Carr's - Elktonia Beach Park:
BoCF received grant funding from the National Park Service Chesapeake Gateways Program to facilitate the development of an Environmental and Black Heritage educational strategy to inform a plan for year-round public-facing programs at the new Carr’s - Elktonia Beachfront City Park. The park’s educational strategy includes multiple curricula, representing the collaboration of BoCF and area partners such as, but not limited to: Chesapeake Bay Oyster Ecology informed by the work of the Chesapeake Bay Foundation; The Chesapeake Bay, Climate Change, and Human Health Impacts from UMD Center for Environmental Sciences (UMCES); and eDNA for Place-telling and Storytelling offered by Black in Marine Science (BIMS) and Blacks of the Chesapeake Foundation, Inc.
Similarly, Black Heritage programming will be developed from the BoCF publication, “The Chesapeake Bay Through Ebony Eyes,” with an updated companion curriculum guide for 7th-grade social studies instruction.

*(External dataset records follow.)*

A fitted model's guesses for materials that may not exist (not simulated directly):

Calculations on Ba2SiS4 (P21/c) with ML-r²SCAN+rVV10 shifted to the HSE06 gap yield an E$_{onset}$ (direct absorption, α = 1/μm) of 4.30 eV.

Calculations on ZnAl$_{4}$As$_{4}$S (R3m) with ML-r²SCAN shifted to the HSE06 gap yield an E$_{onset}$ (direct absorption, α = 1/μm) of 2.84 eV.

With ML-r²SCAN shifted to the HSE06 gap, we obtain for Be3GaAs3 (Pnma) an E$_{onset}$ (direct absorption, α = 1/μm) of 1.77 eV.

With ML-r²SCAN+rVV10 shifted to the HSE06 gap, we obtain for potassium arsenide (KAs) (I4/mcm) an E$_{onset}$ (direct absorption, α = 1/μm) of 1.46 eV.

With ML-r²SCAN+rVV10 shifted to the HSE06 gap, we obtain for Rb3La3PaS8 (R-3m) an E$_{onset}$ (direct absorption, α = 1/μm) of 1.92 eV.

With ML-r²SCAN shifted to the HSE06 gap, we obtain for strontium gadolinium oxide (Sr$_{3}$Gd$_{4}$O$_{9}$) (R32) an E$_{onset}$ (direct absorption, α = 1/μm) of 4.94 eV.

With ML-r²SCAN shifted to the HSE06 gap, we obtain for YPuNaZrO$_{6}$ (F$\bar{4}$3m) an E$_{onset}$ (direct absorption, α = 1/μm) of 3.56 eV.

Calculations on NaGdBa2Cl8 (I422) with ML-r²SCAN shifted to the HSE06 gap yield an E$_{onset}$ (direct absorption, α = 1/μm) of 6.17 eV.

With ML-r²SCAN+rVV10 shifted to the HSE06 gap, we obtain for P8H11F2Br3O4 (P-1) an E$_{onset}$ (direct absorption, α = 1/μm) of 4.56 eV.

Calculations on MnGeSb$_{2}$ (I$\bar{4}$2d) with ML-r²SCAN shifted to the HSE06 gap + spin-orbit coupling yield an E$_{onset}$ (direct absorption, α = 1/μm) of 1.03 eV.

Calculations on Ca5Si2Sb2O11F2 (P21/m) with ML-r²SCAN shifted to the HSE06 gap yield an E$_{onset}$ (direct absorption, α = 1/μm) of 4.55 eV.

Calculations on VIrCl6 (C2) with ML-r²SCAN+rVV10 shifted to the HSE06 gap yield an E$_{onset}$ (direct absorption, α = 1/μm) of 2.22 eV.

With ML-r²SCAN+rVV10 shifted to the HSE06 gap, we obtain for As$_{2}$OS$_{2}$ (P1) an E$_{onset}$ (direct absorption, α = 1/μm) of 2.15 eV.

With ML-r²SCAN shifted to the HSE06 gap, we obtain for Ca$_{5}$Mn$_{5}$Se$_{3}$S$_{2}$O$_{5}$ (P2$_{1}$) an E$_{onset}$ (direct absorption, α = 1/μm) of 3.34 eV.

With ML-r²SCAN shifted to the HSE06 gap, we obtain for strontium zinc molybdenum nitride (Sr$_{2}$ZnMoN$_{4}$) (Pmn2$_{1}$) an E$_{onset}$ (direct absorption, α = 1/μm) of 3.05 eV.

With ML-r²SCAN+rVV10 shifted to the HSE06 gap, we obtain for O20H14As2 (P-1) an E$_{onset}$ (direct absorption, α = 1/μm) of 6.70 eV.

With ML-r²SCAN shifted to the HSE06 gap, we obtain for sodium cobalt selenide (NaCoSe$_{2}$) (R3m) an E$_{onset}$ (direct absorption, α = 1/μm) of 1.91 eV.

Calculations on Ac3Cd3B2SbO9 (P21) with ML-r²SCAN shifted to the HSE06 gap yield an E$_{onset}$ (direct absorption, α = 1/μm) of 2.23 eV.

With ML-r²SCAN shifted to the HSE06 gap, we obtain for LiCaUO4Cl (Cmmm) an E$_{onset}$ (direct absorption, α = 1/μm) of 4.31 eV.

With ML-r²SCAN shifted to the HSE06 gap, we obtain for barium niobium oxide (Ba$_{5}$Nb$_{4}$O$_{15}$) (P$\bar{3}$c1) an E$_{onset}$ (direct absorption, α = 1/μm) of 4.56 eV.

With ML-r²SCAN shifted to the HSE06 gap, we obtain for BaZnSn(PO$_{4}$)$_{2}$ (P$\bar{1}$) an E$_{onset}$ (direct absorption, α = 1/μm) of 4.88 eV.

With ML-r²SCAN+rVV10 shifted to the HSE06 gap, we obtain for Ba$_{5}$Li$_{4}$Mg$_{3}$ZnF$_{15}$ (P$\bar{1}$) an E$_{onset}$ (direct absorption, α = 1/μm) of 2.35 eV.

With ML-r²SCAN shifted to the HSE06 gap, we obtain for Nd$_{3}$SbO$_{3}$ (C2/m) an E$_{onset}$ (direct absorption, α = 1/μm) of 1.47 eV.

Calculations on C$_{3}$F$_{19}$NK$_{2}$O$_{12}$P$_{2}$ (P$\bar{1}$) with ML-r²SCAN+rVV10 shifted to the HSE06 gap yield an E$_{onset}$ (direct absorption, α = 1/μm) of 5.21 eV.

Calculations on mercury dysprosium sulfide (HgDy$_{2}$S$_{4}$) (Fd$\bar{3}$m) with ML-r²SCAN shifted to the HSE06 gap yield an E$_{onset}$ (direct absorption, α = 1/μm) of 1.43 eV.

Calculations on calcium uranium oxide (Ca$_{2}$UO$_{5}$) (P2$_{1}$/c) with ML-r²SCAN shifted to the HSE06 gap yield an E$_{onset}$ (direct absorption, α = 1/μm) of 4.38 eV.

Calculations on sodium zirconium vanadium selenide (Na$_{3}$ZrV$_{2}$Se$_{6}$) (C2/m) with ML-r²SCAN shifted to the HSE06 gap yield an E$_{onset}$ (direct absorption, α = 1/μm) of 1.25 eV.

With ML-r²SCAN shifted to the HSE06 gap, we obtain for CsRb$_{4}$Au$_{5}$ intermetallic (P4/mmm) an E$_{onset}$ (direct absorption, α = 1/μm) of 2.07 eV.

With ML-r²SCAN+rVV10 shifted to the HSE06 gap, we obtain for Rb$_{2}$TiSeS$_{2}$ (Cmcm) an E$_{onset}$ (direct absorption, α = 1/μm) of 2.04 eV.

Calculations on CaLaCoGdO$_{6}$ (P$\bar{1}$) with ML-r²SCAN+U shifted to the HSE06 gap yield an E$_{onset}$ (direct absorption, α = 1/μm) of 2.78 eV.

With ML-r²SCAN+U shifted to the HSE06 gap, we obtain for neptunium molybdenum oxide (NpMo$_{2}$O$_{6}$) (C2/m) an E$_{onset}$ (direct absorption, α = 1/μm) of 1.22 eV.

Calculations on Sb$_{2}$P$_{3}$N$_{7}$ (P$\bar{4}$2$_{1}$m) with ML-r²SCAN+rVV10 shifted to the HSE06 gap yield an E$_{onset}$ (direct absorption, α = 1/μm) of 3.08 eV.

Partners continue to engage in program planning, provide recommendations for site development features to provide a unique visitor experience, and propose various technologies for storytelling and interpretation.
BoCF continues to share historical information through its collaboration with the Maryland State Archives, allowing partners and collaborators to rely on documents, artifacts, video, and documentaries housed in the BoCF collection at Maryland Online Digital Archives. This includes documentaries narrated by Founder/CEO Vincent O/ Leggett, Admiral of the Chesapeake, as shared on Maryland Public Television.


“Hearts and Hands Across the Atlantic”
is the BoCF’s international collaboration launched in 2022 following an invitation from the government of Senegal for Former CEO, Vince Leggett and co-founder, Aldena Legget, to visit as a cultural attaches, with request to accept a traditional African Pirogue boat constructed by 17th-generation Senegalese boat makers using conventional methods that do not involve tape measures and relying on blacksmithing the centuries-old tools unique to this form of boatmaking. The BoCF 2023 visit and delegation was led by world-renowned metallurgist, craftsman, and educator, Mr. Phillip Harrison, founder of the international nonprofit Penumbra Design. Mr. Harrison was BoCF’s Director of Visual Art and Metals in February 2022. Phillip continues to advance this project with plans to sail the Pirogue boat from Dakar, Senegal, into the Port of Annapolis in 2027, retracing the infamous Trans-Atlantic slave route. BoCF envisions this boat becoming a major visitor attraction at the new Annapolis Maritime Welcome Center, sharing the story of the Trans-Atlantic Slave industry, the ensuing enslavement of captured Africans, and the contributions of these enslaved persons and their descendants in establishing the Chesapeake Bay as a global powerhouse in the maritime trades and seafood industries. The gifted boat will be welcomed at the new “Vincent O. Leggett Memorial Park and Pier.”